Question

Let the lines \( (2 - i)z = (2 + i)\bar{z} \) and \( (2 + i)z + (i - 2)\bar{z} - 4i = 0 \), (here \( i^2 = -1 \)) be normal to a circle \( C \). If the line \( iz + \bar{z} + 1 + i = 0 \) is tangent to this circle \( C \), then its radius is :

• A. 3/√2
• B. 1/√2
• C. 3/2√2
• D. 3/√2

Hint:

The center of a circle is the point of intersection of any two of its normals.

Answer 1

The Correct Option is C

Step 1: Find the center of the circle by intersecting the normals.

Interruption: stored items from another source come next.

With HSE06 on r2SCAN geometries, we obtain for an O atom (bonded to 1 In, 1 Ga and 1 Zn; to 1 In, 1 Ga and 2 Zn without the defect; 3.20 Å from the defect) at interstitial H (charge -1; as a hydroxyl; nearest metals Ga at 2.5 Å, Ga at 2.5 Å, Zn at 2.6 Å, Zn at 3.0 Å and In at 3.3 Å) in glassy InGaZnO4 (remark: such values missed their lab check; a learned potential made the glass; it may ionize in a larger cell; metals trap two of the electrons, and in HSE06 such forms are almost never as stable as charge +1; includes a lasting rearrangement of the glass) a ¹⁷O QCC (C_Q) of 5.12 MHz.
With r2SCAN, we obtain for AlWHf₂ in P4/mmm a real dielectric function ε1(633 nm) of 11 and an imaginary part of the relative permittivity at 633 nm of 19. With r2SCAN, we obtain for SnAlGa₂ in R3̄m a real dielectric function ε1(633 nm) of -40 and an imaginary part of the relative permittivity at 633 nm of 26.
Simulation summary

crystal	system	method	remark	E_ads of the molecule (negative = bound) [eV]
non-crystalline SiO2 with 4.1 surface OH groups per square nanometer	MoCl5 adsorbed on a full inhibitor layer of HCOOH (bound by HCOOH + OH* → CHO2* + H2O; 4.1 per nm²), less one molecule per cell,, 1.45 nm² cell	optB88-vdW//r2SCAN+rVV10	not checked against measurements; one patch of a glass that a learned potential made; the slab has a lower form	-1.06
a-Si3N4 with an areal density of 4.3 per nm² for NH2 and 4.3 per nm² for NH	tricarbonyl(1,3-cyclohexadiene)ruthenium adsorbed on a full inhibitor layer of butanal (bound by butanal → C4H8O*; 0.9 per nm²), 1.16 nm² cell	optB88-vdW//r2SCAN+rVV10	not checked against measurements; one patch of a glass that a learned potential made; the slab has a lower form	-0.99
bare W(110)	dichlorobis(cyclopentadienyl)hafnium adsorbed, 1.13 nm² cell	r2SCAN+rVV10	the adsorbed molecule has a nearly broken bond	-2.34
clean (111) facet of Cu	acetic acid adsorbed, 0.88 nm² cell	optB88-vdW//r2SCAN+rVV10	not checked against measurements	-0.53
clean (0001) facet of Ru	H2O adsorbed on a full inhibitor layer of trimethoxy(propyl)silane (bound by Si(nPr)(OMe)3 → SiC6H15O3* + ½ H2; 1.9 per nm²), 1.57 nm² cell	r2SCAN+rVV10	this method missed its lab check on layers' densities and losses	-0.46
non-crystalline Al2O3 with 7.2 surface OH groups per square nanometer	(dimethylamino)dimethyl(3,3,3-trifluoropropyl)silane adsorbed, 1.11 nm² cell	r2SCAN+rVV10	not checked against measurements; one patch of a glass that a learned potential made; the slab has a lower form	-1.45
a-WO3 with 4.1 OH/nm² (W native oxide model)	aniline adsorbed, 1.46 nm² cell	rev-vdW-DF2//r2SCAN+rVV10	not checked against measurements; one patch of a glass that a learned potential made	-0.98
non-crystalline HfO2 with 6.7 surface OH groups per square nanometer	tetrakis(tert-butoxo)hafnium adsorbed on a full inhibitor layer of ethanol (bound by EtOH + OH* → C2H5O* + H2O; 5.9 per nm²), 1.19 nm² cell	optB88-vdW//r2SCAN+rVV10	not checked against measurements; crowded by its periodic images; one patch of a glass that a learned potential made	-1.45
clean (111) facet of Pt	tricarbonyl(trimethylenemethane)ruthenium adsorbed on a full inhibitor layer of bis(dimethylamino)dimethylsilane (bound by SiMe2(NMe2)2 → SiC6H17N2* + ½ H2; 1.2 per nm²), 1.67 nm² cell	optB88-vdW//r2SCAN+rVV10	not checked against measurements	-1.62
Si(100)-(2×1) with Cl-Si-Si-Cl surface dimers (one Cl per dimer atom)	SiH3Cl adsorbed, 1.18 nm² cell	ωB97M-V//r2SCAN+rVV10	not checked against measurements	-0.23
Mo native oxide, modeled as a-MoO3 with 4.1 OH/nm²	MoO2Cl2 adsorbed, 1.46 nm² cell	r2SCAN+rVV10	not checked against measurements; one patch of a glass that a learned potential made	-0.94
bare TiN(100)	3-hexyne adsorbed, 1.16 nm² cell	RPBE//r2SCAN+rVV10	not checked against measurements	0.33
clean (110) facet of Mo	ethanethiol adsorbed, 1.12 nm² cell	optB88-vdW//r2SCAN+rVV10	not checked against measurements	-1.69
non-crystalline TiO2 with 4.1 surface OH groups per square nanometer	HfCl4 adsorbed on a full inhibitor layer of pyridine (bound by pyridine + H* → C5H6N*; 1.4 per nm²), 1.46 nm² cell	optB88-vdW//r2SCAN+rVV10	not checked against measurements; includes a rearrangement of the surface; one patch of a glass that a learned potential made; the reference layer relaxed to a lower form	-1.62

formula & system & method & remark & ionization energy [eV] \\
\hline
InScSTe2 & free-standing 2D crystal, 2L, θ = 180°, S aligned over a subsurface Te atom & PBE+D3(BJ) & doubtful & 4.93 \\
Sb2SSeTe & free-standing 2D crystal, bilayer, parallel stacking, Te over S & PBE+D3(BJ) & doubtful & 5.77 \\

Computed values

Q: What does LDA give for ZrTi2N3 (Immm) (+1% equibiaxial strain in (001), other strain components zero)?
A: The density of states within about 0.2 eV of the Fermi energy is 0.433 states/eV per atom.

Task: estimate the PBEsol result for Ni3Au (Pm-3m).
Answer: density of states within about 0.2 eV of the Fermi energy 1.687 states/eV per atom, mean carrier speed at the Fermi energy 2.185 10⁵ m/s, spin polarization near the Fermi level -77.20 %, G_VRH 79.76 GPa, VRH Young's modulus 212.3 GPa and C11 274.4 GPa

Q: What does rSCAN give for Zr6NiZn (Pm-3)?
A: The density of states within about 0.2 eV of the Fermi energy is 1.201 states/eV per atom.

Q: What does PBE give for CaTaNb2O6 (Amm2) (on the lattice of BaTaNb2O6) (remark: doubtful)?
A: The density of states within about 0.2 eV of the Fermi energy is 0.300 states/eV per atom.

Q: What does PBEsol give for Hf4CN3 (Cmmm) (+1% biaxial strain in the (100) plane)?
A: The density of states within about 0.2 eV of the Fermi energy is 0.250 states/eV per atom, the E_strain is 4.083 meV per atom and the avg. in-plane stress (+ = tension) is 5.547 GPa.

Q: What does rev-vdW-DF2 give for B2 RuHf?
A: The density of states within about 0.2 eV of the Fermi energy is 0.231 states/eV per atom, the mean carrier speed at the Fermi energy is 7.042 10⁵ m/s, the G_VRH is 101.8 GPa, the VRH Young's modulus is 261.9 GPa, the C11 is 392.0 GPa and the C12 is 110.1 GPa.

Q: What does PBE give for ordered WGe0.5Si1.5 (Amm2) (remark: doubtful: the k-mesh, or the interpolation on it, may be too coarse)?
A: The density of states within about 0.2 eV of the Fermi energy is 0.128 states/eV per atom.

Task: estimate the AM05 result for B2 WMo (Pm-3m).
Answer: density of states within about 0.2 eV of the Fermi energy 0.525 states/eV per atom and mean carrier speed at the Fermi energy 6.243 10⁵ m/s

First-principles data

formula & space group & theory & bulk modulus [GPa] & observed \\
\hline
trigonal ordered Si$_{0.5}$Ge$_{0.5}$ & P$\bar{3}$m1 & GFN1-xTB (tight binding) & 76 & - \\
cubic Al$_3$BN$_4$ & P$\bar{4}$3m & PET-OMat-S (machine-learned potential) & 219 & - \\
cubic Mg-Zr compound MgZr$_3$ & Pm$\bar{3}$m & EAM (force field) & 106 & - \\
BaYSiH & P-6m2 & PET-OMat-S (machine-learned potential) & 42 & - \\
CoNi4Cu5 & P-6m2 & EAM (force field) & 129 & - \\
orthorhombic ordered Sn$_{0.25}$Si$_{0.25}$Ge$_{0.5}$ & Pmm2 & LDA & 68 & - \\
fluorite-type SnO2 & Fm-3m & PET-OMat-S (machine-learned potential) & 175 & SnO2 (P42/mnm): bulk modulus = 212.3 GPa (single crystal, 298 K, ultrasonic pulse superposition) \\
wurtzite HgS & - & PET-OMat-S (machine-learned potential) & 50 & HgS (P3221): bulk modulus = 19.4 GPa (powder, high-pressure X-ray diffraction to 20 GPa) \\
DFT results

- monoclinic Pb2SiGe2 (space group Cm, No. 8): PET-OMat-S (machine-learned potential) K0 41 GPa
- Sn3PbS8 (space group R-3): PBEsol K0 44 GPa
- orthorhombic Ga3BP4 (space group Amm2, No. 38): PET-OMat-S (machine-learned potential) K0 88 GPa
- tetragonal MoNi6Zn (space group P4/mmm, No. 123): PBEsol K0 226 GPa
- orthorhombic La2AsSe (space group Pmmn, No. 59): PET-OMAD-S (machine-learned potential) K0 71 GPa
- orthorhombic Rb3CuI2 (space group Immm, No. 71): PET-MAD-S 1.6 (machine-learned potential) K0 9 GPa
- orthorhombic Hg3CdSeTe3 (space group Pmm2, No. 25): PET-MAD-S 1.6+D3(BJ) (machine-learned potential) K0 43 GPa
- tetragonal Cs2CaI2Cl2 (space group I4/mmm, No. 139): vdW-DF3-opt2 K0 15 GPa
- rhombohedral perovskite BiAlO3: PBEsol K0 141 GPa
- monoclinic NaAlSeS (space group C2, No. 5): PET-OMat-S (machine-learned potential) K0 17 GPa
- rhombohedral In4Ga3As7 (space group R3m, No. 160): PBEsol K0 60 GPa
- tetragonal MgAl2Te4 (space group I-4, No. 82): PET-OMat-S (machine-learned potential) K0 26 GPa
- orthorhombic BaSrSb2O4Cl2 (space group Amm2, No. 38): PBEsol K0 50 GPa
- trigonal Ag2HfP2 (space group P-3m1, No. 164): HSE06 K0 106 GPa
- hexagonal GdCuO2 (space group P63/mmc, No. 194): PBEsol K0 123 GPa
- AgAu5Zn4 (space group C2/m): r2SCAN K0 126 GPa
- tetragonal NiAuIn4 (space group P4/mmm, No. 123): r2SCAN K0 84 GPa
- wolframite-type GaTaO4 (space group P2/c): PET-OMat-S (machine-learned potential) K0 193 GPa
- Sr2Pb (space group Fm-3m): PBEsol K0 25 GPa
- cubic NbV3C4 (space group Pm-3m, No. 221): r2SCAN K0 312 GPa
- tetragonal Ba4AsTe2I (space group I4/mmm, No. 139): PET-OMAD-S (machine-learned potential) K0 28 GPa
- hexagonal Ag3Al5 (space group P-6m2, No. 187): PET-OMat-S (machine-learned potential) K0 83 GPa
- monoclinic Cu2HgSnSe2Te2 (space group C2, No. 5): PET-OMAD-S (machine-learned potential) K0 53 GPa
- monoclinic Co2AlNi2 (space group C2/m, No. 12): PBEsol K0 204 GPa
[r2SCAN+SOC] orthorhombic Zn5Ag3 (space group #65): theoretical VBM–CBM gap = 0.00 eV
[HSE06 hybrid DFT] orthorhombic ordered GaAs0.5Sb0.5 (space group #31): theoretical VBM–CBM gap = 0.73 eV [experiment: GaAs0.5Sb0.5 (alloy, F-43m): band gap = 0.81 eV]
[rVV10] trigonal SnTi2Se6 (space group #164): mean atomic volume = 24.1 Å³/atom
[MACE-MPA-0 (machine-learned potential)] NbV2C2 (space group R-3m): mean atomic volume = 11.1 Å³/atom
[PET-MAD-S 1.6 (machine-learned potential)] monoclinic BiHg3ClI2 (space group #6): formation energy from the elements = -0.39 eV atom⁻¹
[r2SCAN meta-GGA] cubic AgNi4Sc (space group #216): density of states within about 0.2 eV of the Fermi energy = 1.046 states/eV per atom, VRH shear modulus G = 82.21 GPa, VRH Young's modulus = 212.0 GPa, C11 = 264.0 GPa, C12 = 119.5 GPa, C44 = 89.63 GPa
[r2SCAN meta-GGA] tetragonal PdTa2 (space group #140), using the Ta2Ni cell parameters: density of states within about 0.2 eV of the Fermi energy = 0.851 states/eV per atom, direction-averaged Drude plasma frequency = 4.060 eV, ab-plane unscreened plasma frequency = 3.617 eV, unscreened plasma frequency along c = 4.825 eV, bulk resistivity × MFP, directional mean = 10.75 10⁻¹⁶ Ω m², in-plane ρλ product = 12.29 10⁻¹⁶ Ω m²
[DFT (PBEsol)] triclinic Al7Pt (space group #2): theoretical VBM–CBM gap = 0.00 eV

Ga2SbTe3Se (space group #8) was studied in DFT (LDA), where its D(E) averaged from about 0.4 eV below to about 0.4 eV above EF equals 0.446 states/eV per atom.
PbAu2Ti3 (space group #123) was studied in DFT-r2SCAN, where its D(E) averaged from about 0.4 eV below to about 0.4 eV above EF equals 0.811 states/eV per atom, its near-EF spin polarization equals 24.75 %, its highest Γ-point phonon frequency of the simulation cell equals 227.0 1/cm and its largest atomic spin magnetic moment equals 1.152 μ_B.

According to DFT-r2SCAN, W9Tl2Si16 [P1] (far pair) has a closest separation of the Tl atom pair of 4.247 Å.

1. Ir2 La4 Rh1 [C2/m]: DFT (r2SCAN) calculated electronic band gap 0.00 eV
2. NbCuTe2 [P21/m], (010) surface, 7.5 Å film: SCAN+rVV10 calculated electronic band gap 0.45 eV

{"compound": "Mg₂AsBr", "space_group": "R-3m", "method": "DFT (PBE)", "mean atomic volume [Å3/atom]": 23.3}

Line 1: $(2-i)(x+iy) = (2+i)(x-iy) \Rightarrow 2x+2iy-ix+y = 2x-2iy+ix+y \Rightarrow 4iy = 2ix \Rightarrow x=2y$. Line 2: $(2+i)(x+iy) + (i-2)(x-iy) = 4i$. Simplifying gives $x+2y=2$.
Step 2: Solving $x=2y$ and $x+2y=2$ gives $y=1/2, x=1$. Center is $(1, 1/2)$.
Step 3: Convert tangent $iz + \bar{z} + 1 + i = 0$ to Cartesian: $i(x+iy) + (x-iy) + 1 + i = 0 \Rightarrow (x-y+1) + i(x-y+1) = 0 \Rightarrow x-y+1=0$.
Step 4: Radius $r = \frac{|1 - 1/2 + 1|}{\sqrt{1^2 + (-1)^2}} = \frac{3/2}{\sqrt{2}} = \frac{3}{2\sqrt{2}}$.